Assignment: Please check these statements against the festival review below: (a) Enter Shikari play the closing set on the main stage; (b) Lamb of God play before Enter Shikari; (c) the weekend has been warm and dry. For each, give yes or no along with the deciding words of the review, quoted exactly.
Start of Quoted passage
A salvo of aging rockers; Billy Idol, Slash, Motley Crue and Kiss, on the upper echelons of the main stage lineup has today harking back to hard-livin' hair metal of the '80s. Clash's weekend highlight is from a different era but there's nothing backward-looking about a newly reformed L7 whose sleazy, badass grunge sounds just as raw as it did back in the '90s. Most musicians mellow with age – not vocalist Donita Sparks who manages to look elated and disgusted to be here at the same time.

Since we're in the last stages of a very cold and soggy weekend the crowd can be forgiven for a limp response right? Hell no. Sparks is having none of it and those down the front comply with her orders to look alive, probably fearing she'll come down and kick their heads in if they don't. Vocally she's stood the test of time too and her larynx shredding snarl on 'Andres', 'Shitlist' and 'Fast and Frightening' sounds as uncompromising as it did over two decades ago.

It's left to Enter Shikari to close Download on the second stage tonight and despite concerns that vocalist Rou Reynolds won't perform due to ill health, they're on fiery, confrontational form. 'Destabilise', introduced by Reynolds as "music to confront and attack", is delivered with incandescent fury. Smashing together bludgeoning metal riffs, shrieking sirens and cacophonous electronic beats, 'The Last Garrison' and 'Mothership' sound ominously huge. But with all respect to Shikari, Lamb of God, preceding them, would have been equally worthy of the headline slot.

Receiving a hero's welcome they hit the stage with skull crushing force. Frontman Randy Blythe, all scrawny legs and matted hair, paces rabidly back and forth like a bear with a sore head, managing to look just as filthy as the rest of us. The pits that erupt during new tracks 'Still Echoes' and '512' are just as big as those for set staples 'Laid to Rest' and 'Redneck'. 'Walk With Me In Hell' sounds like the end of the world. There are few ways to end a weekend that are more thrilling. Download you have been wet and muddy and bloody brilliant. Let the countdown to 2016 commence.
End of Quoted passage
Start of Supplied material
r²SCAN predicts that the hydrogen–fluorine complex (Hᵢ–F_{O}) in HfZrO₄ (Pc, no. 7) (an ordered alloy, in its lowest form at each charge) (remark: the pair may not be bound; not checked against measurements) has a trap level E_t − E_v (0/2+) of 2.99 eV, a pressure dependence of the (+2/0) level above E_V, d(E_T − E_V)/dP of -1 meV/GPa and a shift per unit pressure of the (+2/0) trap depth measured from the conduction band edge, E_C − E_T of 14 meV/GPa. optB88-vdW//rev-vdW-DF2 gives the reaction Ir(acac)(CO)2* + O* → Ir(CO)2* + CH3C(O)2CHC(CH3)O* on Ir(211) (acac: acetylacetonate) (remark: this method puts whole depositions too far uphill) a Δ_rE for separately adsorbed species of 0.56 eV. rev-vdW-DF2 predicts that MoO2Cl adsorbed on Si-terminated tetragonal MoSi2(112) precovered with 12.1 O per nm² (1.24 nm² cell) (remark: the surface itself rearranges; the layer rearranges into a higher form than its reference, and a lower one may exist; the layer has a lower arrangement that the search missed; may include a further rebuilding of the surface) has a net charge of the adsorbed species by Bader analysis of -1.80 e, a work-function difference between the surface with and without the adsorbate of 0.28 eV and an upper end of the adsorbate's harmonic vibrational spectrum of 720 cm^-1. r2SCAN ΔSCF gives an In atom (with a share of the trapped electrons; neighbours O at 2.10, 2.16, 2.25 and 2.26 Å; nearest metal Ga at 2.63 Å; 1.86 Å from the defect) at an O vacancy (charge 0; the missing O was bonded to 2 In and 1 Ga; nearest metals Ga at 1.7 Å, In at 1.9 Å, In at 2.7 Å, In at 3.5 Å and In at 3.6 Å) in InGaZnO₄ (amorphous) (remark: not checked against measurements; a learned potential made the glass) an In 3d XPS binding energy shift vs. the mean over In atoms in the defect-free film of -0.62 eV. rev-vdW-DF2 predicts that diffusion of the Si self-interstitial along the coincidence interface of Si-terminated CoSi2(111) with two sheets of graphene (matched at 3:7 surface cells, rotated by 10.9°, graphene strained by 0.1% and 0.1%) (remark: the same calculation in r2SCAN missed its lab check; an idealized interface; the defect's lowest form includes an antisite, and might come apart) has a migration energy along [1̄01] of 1.38 eV, a migration energy along [12̄1] of 1.38 eV, a lowest activation energy for migration along the boundary minus that in the bulk of -1.24 eV and a migration barrier in the easiest direction minus the bulk's, plus the segregation energy of -2.91 eV. LAK on r2SCAN geometries gives a Zn atom (neighbours O at 1.92, 1.97, 1.99 and 2.02 Å; nearest metal Zn at 2.71 Å; 2.52 Å from the defect) at interstitial H (charge +1; as a hydroxyl; nearest metals Zn at 2.4 Å, Zn at 2.4 Å, Zn at 2.4 Å, Zn at 2.5 Å and Zn at 2.5 Å) in amorphous In-Zn oxide (In:Zn = 1:5) (remark: such values missed their lab check; a learned potential made the glass) a ⁶⁷Zn quadrupolar coupling constant C_Q of -17.2 MHz and an asymmetry η_Q of the quadrupole coupling tensor of 0.56. HISS predicts that hydrogen interstitial close to the amorphous Al₂O₃/amorphous InGaZn₄O₇ interface (1.5 Å into the amorphous Al2O3 from interface 2, bonded to 1 O at charge +1, bonded to 2 In at charge -1, Fermi level at the VBM of amorphous InGaZn4O7, against H2 molecules) (remark: one site in one model; not checked against measurements) has an E_f (q = +1) of -3.29 eV. r2SCAN+rVV10 gives a short-circuited Ir(001)/PbTiO₃(001)/Ir(001) capacitor with a tetragonal P4mm film (17 cation planes thick, ending in PbO, fcc Ir strained to fit the film, abrupt single-domain model, planes counted from the interface that the polarization points away from) (remark: not checked against measurements) a cation–anion polar displacement along the film normal in cation plane 13 of 0.50 Å, a cation–anion polar displacement along the film normal in cation plane 14 of 0.36 Å, a cation–anion polar displacement along the film normal in cation plane 15 of 0.51 Å, a cation–anion polar displacement along the film normal in cation plane 16 of 0.36 Å and a cation–anion polar displacement along the film normal in cation plane 17 of 0.53 Å. ωB97M-V/SMD//B3LYP-D4 gives aqueous-phase rupture of the Si–O linkage in SiF₃-OSi(OH)₃, a cluster mimicking SiO₂, by OH⁻ in the presence of N(CH₃)₄⁺ (3 further explicit waters, etchant at 1 mol/L, its parts already together, associative path) (remark: this method missed its lab check; the vibrations don't confirm a saddle) a Gibbs free energy of the fourth transition state (Si-O bond cleavage) relative to the separated reactants at 25 °C of -43.0 kJ/mol. r2SCAN+rVV10 predicts that the reaction Si-C + CH3OH → Si-OCH3 + H-C of one molecule with one Si-C bond in hydrogenated amorphous silicon carbonitride (a-SiCN:H, 39 at.% H, Si₃₆N₂₂C₂₈H₅₄ cell) (at one 1.89 Å bond picked for a low product, with the attacked Si bonded to 1 H, 1 N and 2 C, and the leaving C to 1 H and 3 Si at angles of 90°, 110° and 146° to the bond) (remark: the glass is a bond-switching model) has a zero-point energy correction to the pre-reaction complex energy (relative to the free gas and the empty glass) of 0.02 eV, a zero-point energy (ZPE) contribution to the transition state energy, referenced to the isolated molecule and the empty glass of -0.13 eV and a ΔZPE of reaction (vs. free molecule + bare glass) of 0.06 eV. unimolecular rate theory on r2SCAN-D4//PBE0-D3(BJ) predicts that gaseous Al(CH2CHCH2)(CH3)2 (10 Pa in 100 Pa of N2) (remark: the same calculation in ωB97M-V missed its lab check on main-group rates) has an upper-limit log10 k_tot (k_tot in s⁻¹), single-step unimolecular dissociation, all channels, 100 °C of -11.7, an upper-limit log10 k_tot (k_tot in s⁻¹), single-step unimolecular dissociation, all channels, 200 °C of -6.4, an upper-limit log10 k_tot (k_tot in s⁻¹), single-step unimolecular dissociation, all channels, 300 °C of -3.0, an upper-limit log10 k_tot (k_tot in s⁻¹), single-step unimolecular dissociation, all channels, 400 °C of -0.6 and a lower bound on decomposition temperature T_dec, defined by a total one-step unimolecular rate of 0.01 s⁻¹ of 335 °C. ωB97X-D3(BJ) predicts that gaseous C2F5CN (name: pentafluoropropionitrile) has a zero point energy (ZPE) of 0.969 eV. one-shot HSE06 on r2SCAN+rVV10 orbitals and geometries gives an unsupported (011) nanosheet comprising 8 cationic layers of orthorhombic Pca21-HfO₂ (polar axis c, with 3 × (O replaced by 2 F) on each face per 37 Å² cell) (remark: not checked against measurements; the k-mesh can miss a band edge) a bulk-referenced electron affinity (positive polarization face) of 2.88 eV and an electron affinity of the P− face measured from the bulk E_C of 4.03 eV. dielectric-dependent range-separated hybrid r2SCAN gives Mn on S's site in free-standing monolayer 2H-WS2 a q at E_F = E_VBM + E_g/2 of 0.00 e, a most positive thermodynamically stable charge of 1 e and a smallest stable q (signed) of -1 e. r2SCAN + spin-orbit coupling predicts that L21 LuCu₂In (remark: not checked against measurements) has a ρ₀ × λ, isotropic constant electron mean free path of 13.8 ×10⁻¹⁶ Ω m². HISS predicts that amorphous indium gallium zinc oxide (In:Ga:Zn = 2:3:1 in atomic ratio) with interstitial hydrogen (174-atom sample no. 5) (remark: a learned potential made the glass; not checked against measurements) has a (+1/-1) CTL below the CBM (minimum-energy site for each charge, hydridic H only at -1) of -0.54 eV and a +1/-1 transition level depth below the conduction band edge, from the global-minimum site of each charge state of -0.41 eV. r2SCAN + Boltzmann transport with a constant mean free path predicts that SrNi₂As₂ (I4/mmm, no. 139) (r2SCAN structure) (remark: this method missed its lab check; the bands' parts of the mean Hall coefficient nearly cancel, so unequal scattering could change even its sign; so anisotropic that a polycrystal's value can lie far from the mean) has a single-band carrier concentration at 295 K from the absolute value of the mean R_H of 85.3 ×10²² cm⁻³ and a Hall mobility per nm of mean free path at 295 K of 0.0612 cm²/Vs. HSE predicts that Ga on Si's site next to interstitial Mn in diamond cubic Si (Fd-3m) (in its lowest form at each charge) has a lowest principal elastic dipole moment at charge 0 (positive sign: defect expands the lattice) of 4.9 eV, an intermediate principal elastic dipole component, charge 0 (sign convention: positive = expansive) of 6.3 eV and a highest principal component of the elastic dipole tensor, P_max (charge state 0, positive for expansion of the host) of 6.6 eV. CCSD(T)//ωB97X-D3(BJ) gives the gas-phase dissociation AlEt3 → AlEt2 + C2H5 (remark: not checked against measurements) a ΔE_diss(0 K) of 3.29 eV. LC-ωPBE-D3(BJ)/SMD//B3LYP-D4 gives the breaking of the silicon-silicon bond in Si(SiH₃)₂(OH)-SiH₃ (a molecular model of silicon) by the HF₂⁻ ion in water (6 further explicit waters, etchant at 1 mol/L, associative path) (remark: this method missed its lab check) a Gibbs free energy barrier at 25 °C (largest rise from the reactants or any preceding minimum) of 101.4 kJ/mol and a log10 of the reaction rate per bond in 1/s from the Eyring equation at 25 °C with 1 M etchant of -5.0. r2SCAN with semicore states predicts that an O atom (bonded to 3 In and 1 Zn at 2.00 to 2.32 Å) in amorphous indium gallium zinc oxide with an atomic ratio of In:Ga:Zn = 2:1:1 (defect-free, quenched sample 6) (remark: such values missed their lab check; a learned potential made the glass) has a C_Q (e²qQ/h) of ¹⁷O of -3.06 MHz. RPBE predicts that the Ru monomer on Co(0001) with a quarter of the first-layer atoms replaced by Mo (remark: not checked against measurements; functionals disagree on its spin; the added element's arrangement is assumed) has a minimum activation energy for surface diffusion by hopping of 0.209 eV. transition-state theory on r2SCAN+rVV10 with PBEsol's prefactor gives an isolated Rh adatom on Rh(111) biaxially compressed by 1.5% (remark: not checked against measurements; the slab's magnetism may be an artefact) a per-path rate constant for hopping in the lowest-barrier direction at 25 °C of 2.5e+10 s⁻¹ and a per-path rate constant for hopping in the lowest-barrier direction at 100 °C of 5.9e+10 s⁻¹. HSE06 (partly with r2SCAN force constants) + T-matrix and Boltzmann transport gives gallium incorporated on the indium sublattice (Ga_{In}) in bixbyite In₂O₃ (Ia3̄, no. 206) (S6-symmetric In site, charge +2, no free-carrier scattering, 1e20 defects/cm³) (remark: the same calculation in r2SCAN missed its lab check on dopants that give free carriers; the defect's scattering is probably a little low; rough, as an atom is too loosely held to be harmonic) a k_L (T = 200 K) of 13.4 W m-1 K-1, a k_L (T = 400 K) of 7.19 W m-1 K-1 and a k_L (T = 600 K) of 5.22 W m-1 K-1.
End of Supplied material
Task solution:
(a) No: "It's left to Enter Shikari to close Download on the second stage tonight"
(b) Yes: "Lamb of God, preceding them"
(c) No: "a very cold and soggy weekend"